ABSTRACT
The present work describes a remarkable synthetic interest of semiconducting core-shell nanocomposites (CSNCs) contained aluminum oxide. Al2O3@terpoly(aniline, anthranilic acid, and o-phenylenediamine) (Al2O3/PANI-AA-o-PDA) CSNCs were fabricated by the fivefold molar ratio of the appropriate moieties with various quantities of γ-Al2O3 by oxidative polymerization. The formation of the Al2O3/PANI-AA-o-PDA CSNCs was confirmed by spectral characteristics. The feature of CSNCs is core-shell nano-rods structure with sizes 19–39 nm. The recorded σdc is 8.8 × 10−9-4.8 × 10−8 Ω−1 m−1 being in the range of semiconductor materials at room temperature and increases with increasing temperature. The newly fabricated materials were investigated as antimicrobial agents. The setup presents a facile, cheap, novel and beneficial methodology to develop novel CSNCs acquiring the required numerous functionality.
Graphical abstract
Conflict of interest
No conflict of interest.
Prime Novelty Statement
The current study describes the remarkable interest in the evolution and production of conducting core-shell nanorod composites composed of nanosized aluminum oxide and aniline, anthranilic acid and o-phenylenediamine terpolymer. These core-shell nanorod composites (Al2O3@PANI-AA-o-PDA) were chemically synthesized in a molar ratio of 1:1:0.5 of the particular monomers and several weights of nano γ-Al2O3 via oxidative terpolymerization.
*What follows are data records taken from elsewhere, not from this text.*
{"compound": "monoclinic La3Ni3Au3Sn5Sb", "space_group": "No. 3", "system": "distant pair", "method": "r2SCAN+SOC", "density of electronic states g(E) within roughly 0.4 eV on either side of the Fermi level [states/eV per atom]": 0.399}
{"compound": "tetragonal ordered Mg0.5Zn0.5La", "space_group": "No. 123", "system": "Y incorporated on the La sublattice, substitution level 1/16", "method": "r²SCAN", "density of electronic states g(E) within roughly 0.4 eV on either side of the Fermi level [states/eV per atom]": 0.897}
{"compound": "trigonal AgCuAl2", "space_group": "No. 156", "system": "Zn incorporated on the Al sublattice (next to 3 Ag and 9 Al), substitution level 1/18", "method": "r²SCAN", "density of electronic states g(E) within roughly 0.4 eV on either side of the Fermi level [states/eV per atom]": 0.266}
{"compound": "CuMnBr6", "space_group": "C2/m", "system": "Bi substituting for Cu, 1 in 4", "method": "r2SCAN+rVV10", "density of electronic states g(E) within roughly 0.4 eV on either side of the Fermi level [states/eV per atom]": 0.362, "spin polarization P close to the Fermi level [%]": 31.31, "net μ_spin per cell [Bohr magnetons]": 16, "largest local magnetic moment (spin contribution) [Bohr magnetons]": 3.597}
{"compound": "hexagonal CaZnGe", "space_group": "No. 194", "system": "neutral Ca vacancy, 24 atoms/cell", "method": "r2SCAN+SOC", "density of electronic states g(E) within roughly 0.4 eV on either side of the Fermi level [states/eV per atom]": 0.385}
{"compound": "tetragonal Ag2In5", "space_group": "No. 139", "method": "LDA", "density of electronic states g(E) within roughly 0.4 eV on either side of the Fermi level [states/eV per atom]": 0.397}
{"compound": "Nb3Ru3GeSi2", "space_group": "P-62m", "method": "optB88-vdW", "density of electronic states g(E) within roughly 0.4 eV on either side of the Fermi level [states/eV per atom]": 0.725}
{"compound": "trigonal CaLaPd2As2", "space_group": "No. 164", "method": "r2SCAN+SOC", "density of electronic states g(E) within roughly 0.4 eV on either side of the Fermi level [states/eV per atom]": 0.316}
{"compound": "tetragonal Ta5Nb4Pd", "space_group": "No. 123", "system": "neutral Pd antisite on the Nb site (8-fold site), 40 atoms/cell", "method": "r2SCAN+SOC", "density of electronic states g(E) within roughly 0.4 eV on either side of the Fermi level [states/eV per atom]": 0.967}
{"compound": "monoclinic Ba2LaHfO6", "space_group": "No. 12", "method": "r2SCAN+D3(BJ)-ATM+SOC", "density of electronic states g(E) within roughly 0.4 eV on either side of the Fermi level [states/eV per atom]": 0.840}
{"compound": "orthorhombic TiNb3Mo4", "space_group": "No. 47", "method": "HSE", "density of electronic states g(E) within roughly 0.4 eV on either side of the Fermi level [states/eV per atom]": 0.800}
{"compound": "Y3Pt2Ni", "space_group": "P4/mmm", "system": "Cu substituting for Ni, 11.1% Cu", "method": "optPBE-vdW", "remark": "doubtful: the k-mesh, or the interpolation on it, may be too coarse", "density of electronic states g(E) within roughly 0.4 eV on either side of the Fermi level [states/eV per atom]": 0.611}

Simulation summary

* F-Si(100) surface (2×1, 1 F on each dimer atom), etch step (*Si)2(*SiF)SiF + HF(g) → (*Si)2SiF2 + *SiHF (HF breaking the Si-Si dimer bond; biaxially strained by +2%), supercell cross-section 1.23 nm²: HSE06-D3(BJ)//r²SCAN+rVV10 with a ωB97M-V cluster correction (remark: r2SCAN+rVV10 missed its lab check on barriers) E$_a$ (from the adsorbed state) 1.51 eV, ΔE$_{TS}$ vs. isolated reactants 1.25 eV, back-reaction barrier 2.98 eV, ΔE‡_overall (maximum of E$_j$ − E$_i$ with state j after state i) 1.51 eV
* amorphous SiO2 with 4.1 OH per nm², reaction O-H* + O-SiHCl2* → (O)2SiHCl* + HCl (later ligand exchange; following O-H* + SiHCl3 → O-SiHCl2* + HCl; the grafted Si is bonded to one O of the surface), 1.45 nm² cell: ωB97M-V//r²SCAN+rVV10 (remark: r2SCAN+rVV10 missed its lab check on barriers; one patch of a glass that a learned potential made) activation barrier 1.10 eV, activation energy of the reverse reaction starting from the adsorbed products 1.17 eV, ΔE‡_overall, largest rise from any state to a subsequent one, desorption step included 1.16 eV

The construction of the Al2O3@PANI-AA-o-PDA core-shell nanocomposites was ascertained by spectral characteristics. A reasonable thermal behavior for the original terpolymer and Al2O3@PANI-o-PDA core-shell nanocomposites was investigated. The bare PANI-AA-o-PDA terpolymer was thermally less stable than Al2O3@PANI-AA-o-PDA nanocomposites. The core-shell feature of the nanocomposites was examined to have core-shell nanorods structure with sizes 19–39 nm. The recorded σdc is 8.8 × 10−9-4.8×10−8 Ω−1 m−1 being in the range of semiconductor materials at room temperature and increases with increasing temperature. The newly fabricated materials were investigated as antimicrobial agents. The setup presents a facile, cheap, novel and beneficial methodology for developing new core-shell nanocomposites acquiring the requested various functionality.